The DOJ first opened its investigation into Google last year, and had previously investigated the company in 2013 but opted not to sue it. U.S. Attorney General William Barr allegedly opted to go against advice of the DOJ’s lawyers in bringing the case this month — initially they’d wanted more time to build their case. State attorney generals in Arkansas, Florida, Georgia, Indiana, Kentucky, Louisiana, Mississippi, Missouri, Montana, South Carolina, and Texas have signed on to support the lawsuit, and it’s possible that other states could bring their own actions against Google.
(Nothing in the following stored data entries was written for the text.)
Formula, Symmetry, Case, Theory, Remark, Result
alpha-quartz SiO2, P3221, "As on Si's site next to a vacancy of Si, charge 0, spin 1/2, about C1 symmetry, nucleus: Si with 4 O at 1.60 to 1.62 Å, 3.6 Å from the atom with the most spin", DFT-HSE06, the isotropic part lacks core polarization, ²⁹Si HFC A_xx (principal value of smallest magnitude) 0.11 MHz; intermediate-magnitude principal value of the ²⁹Si hyperfine tensor 0.15 MHz; largest-magnitude principal value of the ²⁹Si hyperfine tensor -0.75 MHz
bare W(110), -, "reaction Hf(OtBu)4 → C16H35HfO4* + H* (by C-H scission; Hf(OtBu)4 = tetrakis(tert-butoxo)hafnium) at a full inhibitor layer of bis(dimethylamino)dimethylsilane (bound by SiMe2(NMe2)2 → SiC4H12N* + C2H6N*; 1.3 per nm²), less one molecule per cell,, 1.48 nm² cell, gas at 10 Pa", transition-state theory on rev-vdW-DF2//r²SCAN+rVV10, not checked against measurements; crowded by its periodic images; with estimated vibrations, Arrhenius activation energy of the reaction from the adsorbed state at 250 °C 0.67 eV; log10[k(250 °C)/s⁻¹] for the adsorbed precursor state reacting 6.6
CH3CH2C(O)CHCCHCHCH* → CH3CHC(O)CHCCHCHCH* + H* on Ru(0001), -, -, r²SCAN+rVV10//rev-vdW-DF2, the same calculation in rev-vdW-DF2 missed its lab check, "intrinsic activation energy of the surface step, from the adsorbed reactant 0.16 eV"
non-crystalline Ga2O3, -, "O atom (neighbours Ga at 1.88 Å (which has 3 O), Ga at 1.93 Å (5 O), Ga at 1.98 Å (5 O), Ga at 2.27 Å (5 O); 2.89 Å from the defect) at interstitial H (charge -1; as H on metal; nearest metals Ga at 1.5 Å, Ga at 2.9 Å, Ga at 2.9 Å, Ga at 3.0 Å and Ga at 3.0 Å)", HSE06 ΔSCF on r²SCAN geometries, "not checked against measurements; a learned potential made the glass; usually not the lowest form at this charge; includes a lasting rearrangement of the glass; without the cell's charged background, about 0.2 eV higher per unit of positive charge", "E_B(O 1s) − ⟨E_B(O 1s, defect-free film)⟩ 0.60 eV"
O vacancy near the interface of Hf0.5Zr0.5O2/SiO2 on Si(001), -, "0.9 Å into the amorphous Hf0.5Zr0.5O2 from interface 3, the second interface of SiO2 with Hf0.5Zr0.5O2, at a site bonded to 1 Si + 2 Zr", DFT-HSE06, one site in one model, "M_tot (spin) for charge state 0 0.00 μB; shortest Si–Zr separation across the vacancy, charge state 0 3.09 Å"
orthorhombic Pca2₁ HfO2, -, "(111) film at 0% in-plane biaxial strain, single-domain switching via the tetragonal structure", DFT-PBEsol, not checked against measurements, polarisation switching barrier 80.4 meV per formula unit; P_s along c (ΔP/2) 54.4 μC cm⁻²
hexagonal GaN, -, "nearest-neighbor O_N–F_i pair, charge +1, spin 1/2, about C1 symmetry, nucleus: Ga with 4 N at 1.94 to 1.95 Å, 1.95 Å from the atom with the most spin", DFT-HSE06, this charge is never the stable one; the isotropic part lacks core polarization, ⁶⁹Ga A-tensor eigenvalue of least magnitude -74.1 MHz; gallium-69 hyperfine parameter along the principal axis of second-strongest coupling -75.6 MHz; largest-magnitude principal value of the ⁶⁹Ga hyperfine tensor -80.5 MHz
amorphous In-Ga-Zn-O (In:Ga:Zn = 1:1:2), -, "O atom (neighbours Ga at 1.91 Å (which has 5 O), Zn at 2.08 Å (4 O), Zn at 2.09 Å (4 O), In at 2.21 Å (6 O); 2.25 Å from the defect) at an O vacancy (charge +2; the missing O was bonded to 1 In, 1 Ga and 2 Zn; nearest metals Zn at 1.7 Å, In at 2.3 Å, Ga at 2.5 Å, Zn at 3.1 Å and Zn at 3.3 Å)", DFT-r2SCAN, such values missed their lab check; a learned potential made the glass; includes a lasting rearrangement of the glass, oxygen-17 quadrupolar coupling C_Q -1.76 MHz; quadrupolar asymmetry 0.52
amorphous In-Ga-Zn-O (In:Ga:Zn = 2:1:2), -, "Zn atom (bonded to 4 O; 3.83 Å from the defect) at an O vacancy (charge +2; the missing O was bonded to 3 In; nearest metals In at 2.5 Å, In at 2.5 Å, In at 2.5 Å, In at 3.3 Å and Zn at 3.4 Å)", LAK on r²SCAN geometries, such values missed their lab check; a learned potential made the glass; includes a lasting rearrangement of the glass, zinc-67 quadrupolar coupling C_Q -24.6 MHz
4H-SiC, -, "nearest-neighbor O_C–H_i pair, 4H polytype, charge 0, spin 1/2, on the quasi-cubic site of C, about C1 symmetry, nucleus: C with 4 Si at 1.88 to 1.89 Å, 4.66 Å from the atom with the most spin", PBEsol on HSE06 geometries, "this charge is never the stable one; rough, as it's sensitive to the k-mesh", isotropic ¹³C hyperfine coupling constant 17.6 MHz; b(¹³C) (where A∥ = a + 2b) 1.20 MHz
amorphous Al2O3 with 7.2 OH/nm², -, "bis(tert-butylimido)bis(dimethylamido)molybdenum adsorbed on a full inhibitor layer of aniline (bound by aniline + OH* → C6H6N* + H2O; 4.5 per nm²), 1.11 nm² surface unit cell, gas-phase pressure of 10 Pa", transition-state theory on r²SCAN+rVV10, not checked against measurements; crowded by its periodic images; one patch of a glass that a learned potential made; the slab has a lower form; with estimated vibrations, "lg θ_eq for molecular adsorption at 250 °C, with no reactions considered -8.9"
InGaZnO4, P2/m, "Cr on Ga's site, Ga and Zn ordered in rows, charge +2, spin 1/2, about Cs symmetry, nucleus: O with 1 Cr at 1.80 Å and 3 In at 2.26 to 2.40 Å, 1.8 Å from the atom with the most spin", r²SCAN on HSE06 geometries, in a test radical the isotropic part was over 25% off the all-electron value, ¹⁷O hyperfine coupling (A_xx + A_yy + A_zz)/3 -2.52 MHz; ¹⁷O axial hyperfine parameter b with A∥ = a + 2b -7.81 MHz
amorphous Si3N4 surface with 4.3 NH2 nm⁻² and 4.3 NH nm⁻², -, "reaction [C6H4N3]* + HfCp(NMe2)3 → NMe2* + [C6H4N3]Hf(C5H5)(NMe2)2 (HfCp(NMe2)3 = (cyclopentadienyl)tris(dimethylamido)hafnium) at a full inhibitor layer of benzotriazole (bound by benzotriazole + NH2* → C6H4N3* + NH3; 3.4 per nm²), 1.16 nm² surface unit cell, gas-phase pressure of 10 Pa", transition-state theory on rev-vdW-DF2//r²SCAN+rVV10, "not checked against measurements; from a constrained structure, not a true saddle; its edge-sharing tetrahedra may be unusually reactive; one patch of a glass that a learned potential made; the final products' energy is unknown; the slab has a lower form; with estimated vibrations", "log10 of net reaction events per site per second at 150 °C, disregarding competing reactions -58.0; log10 of net reaction events per site per second at 250 °C, disregarding competing reactions -47.7; log10 of net reaction events per site per second at 350 °C, disregarding competing reactions -40.7"
1L MoS2 covered by amorphous Al2O3, -, mean line of the regular O atoms inside the amorphous Al2O3 in a stack, PBEsol on HSE06+D3(BJ) geometries, one small model of the interface, std. dev. over atoms of the initial-state O 1s BE shift 0.46 eV
clean NiAl(110), -, "MoCl5 adsorbed, surface cell area 0.92 nm²", RPBE//r²SCAN+rVV10, not checked against measurements, "molecular E_ads, negative for exothermic adsorption -1.60 eV"
the reaction chain-C6* → CCCC* + C2* on Al-terminated RuAl(100), -, chain-C6: a chain of bare carbon atoms, r²SCAN+rVV10//rev-vdW-DF2, the same calculation in rev-vdW-DF2 missed its lab check, "intrinsic activation energy of the surface step, from the adsorbed reactant 1.30 eV"
reaction of H3PO4 with Ga(OH)2(H2O)–AsH2 (model compound for GaAs) that cleaves the Ga–As linkage in aqueous solution, -, "with 3 extra explicit water molecules and 1 M etchant, route where the new group first attaches to the metal", ωB97M-V/C-PCM//B3LYP-D4, "this method missed its lab check; the metal has fewer neighbors than in many solids, so may react far more easily than its film; the metal may hold too few waters; ωB97M-V's barriers on metals are below measured ones", largest free energy barrier at 25 °C measured from the reactants or any preceding minimum 81.9 kJ mol⁻¹; base-10 logarithm of the per-bond Eyring rate in s⁻¹ at 25 °C and an etchant concentration of 1 mol L⁻¹ -1.6
the gas-phase ion-pair formation e⁻ + SeHPh → SeH⁻ + Ph⁺ + e⁻, -, -, ωB97M-V//ωB97X-D3(BJ), not checked against measurements, thermochemical threshold at 0 K 9.14 eV
In-Ga-O in the amorphous phase (In:Ga at. ratio 1:1), -, "In atom (bonded to 6 O; 3.54 Å from the defect) at an O vacancy holding one H (charge -1; as H on metal; the missing O was bonded to 3 In and 1 Ga; nearest metals In at 2.0 Å, Ga at 2.1 Å, In at 2.2 Å, In at 2.4 Å and Ga at 3.2 Å)", DFT-r2SCAN, "such values missed their lab check, which had only other elements; a learned potential made the glass; it may ionize in a larger cell; metals trap two of the electrons, and in HSE06 such forms are almost never as stable as charge +1", ¹¹⁵In NQCC (C_Q) 174 MHz; quadrupolar asymmetry 0.78
Au3Cd, "Pm-3m, no. 221", -, r²SCAN + Boltzmann transport, this method missed its lab check, phonon-limited electrical resistivity at 295 K 6.22 μΩ-cm; phonon-limited electrical resistivity at 373 K 7.88 μΩ-cm; phonon-limited electrical resistivity at 673 K 14.4 μΩ-cm
P42/nmc tetragonal ZrO2 containing 12.5% silicon on the metal sites, -, "stress-free, Zr28Si4O64 SQS supercell, one configuration", DFT-r2SCAN, "not checked against measurements; the tetragonal cell is distorted, and is tetragonal only on average", minimum pseudocubic lattice parameter 5.049 Å; intermediate pseudocubic lattice parameter 5.059 Å; longest cell edge in the pseudocubic setting 5.268 Å
ZrSi, "Cmcm, no. 63", Si excess of 0.2 at.%, r²SCAN + dilute-defect thermodynamics, this method missed its lab check on diffusion in compounds, "c-axis effective activation energy for diffusion mediated by Si vacancies at 300 °C, E_f + E_m 4.71 eV; effective activation energy for diffusion along c via the Zr antisite-vacancy pair at 300 °C (formation + migration) 13.29 eV; effective E_a of diffusion by the divacancy mechanism at 300 °C, c direction, sum of formation and migration energies 5.95 eV; effective activation energy of Si interstitial diffusion along the c axis at 300 °C (formation + migration) 4.94 eV"
amorphous In-Ga-Zn-O (In:Ga:Zn = 2:1:3), -, "Zn atom (neighbours O at 1.93, 1.94, 2.11 and 2.17 Å; H at 2.05 Å; nearest metal Zn at 2.87 Å; 2.05 Å from the defect) at interstitial H (charge 0; as H on metal; nearest metals Zn at 1.7 Å, Zn at 1.8 Å, Zn at 2.1 Å, Zn at 3.5 Å and Ga at 3.5 Å)", LAK on r²SCAN geometries, a learned potential made the glass; the structure isn't a minimum in HSE06; this form is never the stable one in HSE06, local s spin magnetization inside the PAW sphere -0.002 electrons; p-orbital spin population in the atom's PAW sphere 0.001 electrons; d spin density integrated over the atom's PAW sphere 0.019 electrons
Si-doped polar orthorhombic (Pca2_1) HfO2 with Si on 6.25% of the cation sites and uncompensated vacancies on 3.12% of the O sites, -, "stress-free, Hf30Si2O62 SQS supercell, one configuration", DFT-HSE06, not checked against measurements, calculated band-gap energy (counting any defect levels) 2.35 eV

It’s worth noting that Google isn’t the only company that’s facing criticism from the American government. Earlier this year, the heads of Apple, Google, Amazon, and Facebook — a veritable Four Horsemen of Big Tech — sat in a hearing in July specifically over this issue. While the hearing was not the most productive — as my colleague Tristan Greene pointed out, the congresspeople present seemed to want to talk about everything except antitrust regulation — at least one or two congresspeople said that the companies in general, and Google in particular, have “too much power.” Both Democrats and Republicans seem to agree on that point, though I’m not entirely sure they’d agree on what breaking up that monopoly would look like.
It’s not the first time Google has faced antitrust allegations, but it’s the biggest of any of the lawsuits so far. It could presage antitrust laws being modified or expanded to account for Big Tech, but that would require the complaint to have some measure of success. In any case, it might have to take a backseat to the US Presidential Election taking place next month.